|
Giovanni Mari, The Postmodern, Democracy, History
Contemporary
European Cultural Studies
Series editors,
Gianni Vattimo and Santiago Zabala
Professor Mari's concerns are with what is sometimes called
“substantive philosophy of history.” The book is primarily a
discussion of the complicated interpretations of, among
others, Jean-François Lyotard, Gianni Vattimo, and Richard
Rorty on the status and future of philosophy of history.
From the Introduction:
The Postmodern, Democracy, History is composed of
four chapters. Each of these parts has a relative autonomy
of its own, even if they explicitly and variously refer to
each other and constitute aspects of a single reasoning.
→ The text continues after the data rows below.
Computed values

1. Cu<sub>3</sub>SrO<sub>4</sub> (P4/mmm, #123): DFT-r2SCAN a 5.471 angstrom, c lattice constant 3.560 angstrom, density 5.333 g/cm³, mean nearest-neighbour distance 2.015 angstrom; vs measured: Cu3SrO4 (P4/mmm): a = 5.42 Å (film, 30 nm, electron diffraction)
2. alpha′-InAg<sub>3</sub> (Pm-3m, #221), +3.6% uniaxial deformation along [111]: DFT-r2SCAN a 4.213 angstrom, density 9.750 g/cm³, mean nearest-neighbour distance 2.933 angstrom, shortest bond length from Ag to its first coordination sphere 2.933 angstrom, longest Ag–X distance (X = first-shell neighbor) 3.024 angstrom, average Poisson strain -0.927 %; vs measured: unstrained InAg3 (Pm-3m): a = 4.144 Å (diffraction)
3. AuNaCaGeS<sub>4</sub> (C2, #5): DFT-HSE06 a 9.370 angstrom, lattice parameter b 7.083 angstrom, c lattice constant 6.978 angstrom, density 4.011 g/cm³, mean nearest-neighbour distance 2.377 angstrom, lattice angle β of the conventional cell 124.5 deg
4. Sc5Ge3 (P63/mcm): DFT-r2SCAN a 7.936 angstrom, c lattice constant 5.902 angstrom, density 4.567 g/cm³, mean nearest-neighbour distance 2.757 angstrom, shortest bond length from Ge to its first coordination sphere 2.724 angstrom, longest Ge–X distance (X = first-shell neighbor) 3.405 angstrom; vs measured: a = 7.94, c = 5.88 Å (hexagonal)
5. Nb2Si3C5 (I-4m2): DFT-r2SCAN a 3.196 angstrom, c lattice constant 23.25 angstrom, density 4.619 g/cm³, mean nearest-neighbour distance 1.950 angstrom, shortest bond length from C to its first coordination sphere 1.902 angstrom, longest C–X distance (X = first-shell neighbor) 2.098 angstrom
6. Zr5C4O (Immm): DFT-r2SCAN a 3.320 angstrom, lattice parameter b 4.673 angstrom, c lattice constant 16.65 angstrom, density 6.688 g/cm³, mean nearest-neighbour distance 2.293 angstrom
7. Ni<sub>7</sub>Mo (P-6m2, #187): DFT-r2SCAN a 5.001 angstrom, c lattice constant 4.065 angstrom, density 9.558 g/cm³, mean nearest-neighbour distance 2.478 angstrom, shortest bond length from Mo to its first coordination sphere 2.500 angstrom, longest Mo–X distance (X = first-shell neighbor) 2.507 angstrom
8. ordered Hf<sub>0.8</sub>Zr<sub>0.2</sub>Se<sub>1.6</sub>Te<sub>0.4</sub> (P3m1, #156), under an applied pressure of 8 GPa: r2SCAN+rVV10 a 3.659 angstrom, c lattice constant 29.26 angstrom, density 8.280 g/cm³, mean nearest-neighbour distance 2.649 angstrom, shortest bond length from Hf to its first coordination sphere 2.603 angstrom, longest Hf–X distance (X = first-shell neighbor) 2.823 angstrom
9. Co<sub>6</sub>Nb<sub>4</sub>Ta<sub>3</sub> (R-3m, #166): DFT-r2SCAN a 4.955 angstrom, c lattice constant 25.80 angstrom, density 11.51 g/cm³, mean nearest-neighbour distance 2.526 angstrom
10. CuAg<sub>3</sub>S<sub>2</sub> (I4<sub>1</sub>/a, #88), +0.8% biaxial strain parallel to (001): DFT-r2SCAN a 9.276 angstrom, c lattice constant 10.81 angstrom, density 6.443 g/cm³, mean nearest-neighbour distance 2.333 angstrom, shortest bond length from Ag to its first coordination sphere 2.425 angstrom, longest Ag–X distance (X = first-shell neighbor) 2.858 angstrom; vs measured: unstrained CuAg3S2 (jalpaite, I41/amd): density = 6.827 g/cm³ (X-ray density from cell)
11. famatinite-type In<sub>0.75</sub>Ga<sub>0.25</sub>As, +3% uniaxial deformation along [001]: DFT-r2SCAN a 5.941 angstrom, c lattice constant 12.34 angstrom, density 5.444 g/cm³, mean nearest-neighbour distance 2.545 angstrom, shortest bond length from Ga to its first coordination sphere 2.482 angstrom, longest Ga–X distance (X = first-shell neighbor) 2.482 angstrom
12. InYN<sub>2</sub> (C2/m, #12): DFT-r2SCAN a 5.774 angstrom, lattice parameter b 10.28 angstrom, c lattice constant 5.826 angstrom, density 7.023 g/cm³, mean nearest-neighbour distance 2.333 angstrom, lattice angle β of the conventional cell 108.1 deg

The
presuppositions of this reasoning may be formulated in the
following way:
1. If it is true that man “makes” history, the results of
this action do not belong to him in the same way and to the
same degree that they could do so while he was thinking and
“doing” them, and they belong to him ever [even] less the
more they prove to be important and lasting; or — and here
we are dealing with the same idea formulated in different
terms — there exists a problem of the meaning of history
that it is necessary to formulate continually and ever anew,
all the more so after important and lasting events, that is,
the more events appear most cruelly to hang over us and
evade our control.
2. the paradigm of the meaning of history developed by
the modern or classical philosophy of history is today
difficult both to propose and to forget; it is no longer
possible to continue to think of a construction of
“humanity” according to the canons of such a paradigm, but
what we are today is also the way we have constructed
ourselves, sometimes through tragic and historically
indelible events, according to that mode, and not to
remember it would mean to perpetuate it unconsciously and to
remember it means first of all changing its value and
redescribing it.
3. this re-description, the main task of philosophy,
must start from the decisive element of the classical
paradigm and from asking ourselves first of all: what has
happened to our experience of the future today?
In the first chapter, Democracy and History, I discuss
the relationship between politics and history starting from
those theses, exemplified in the text by the positions of A.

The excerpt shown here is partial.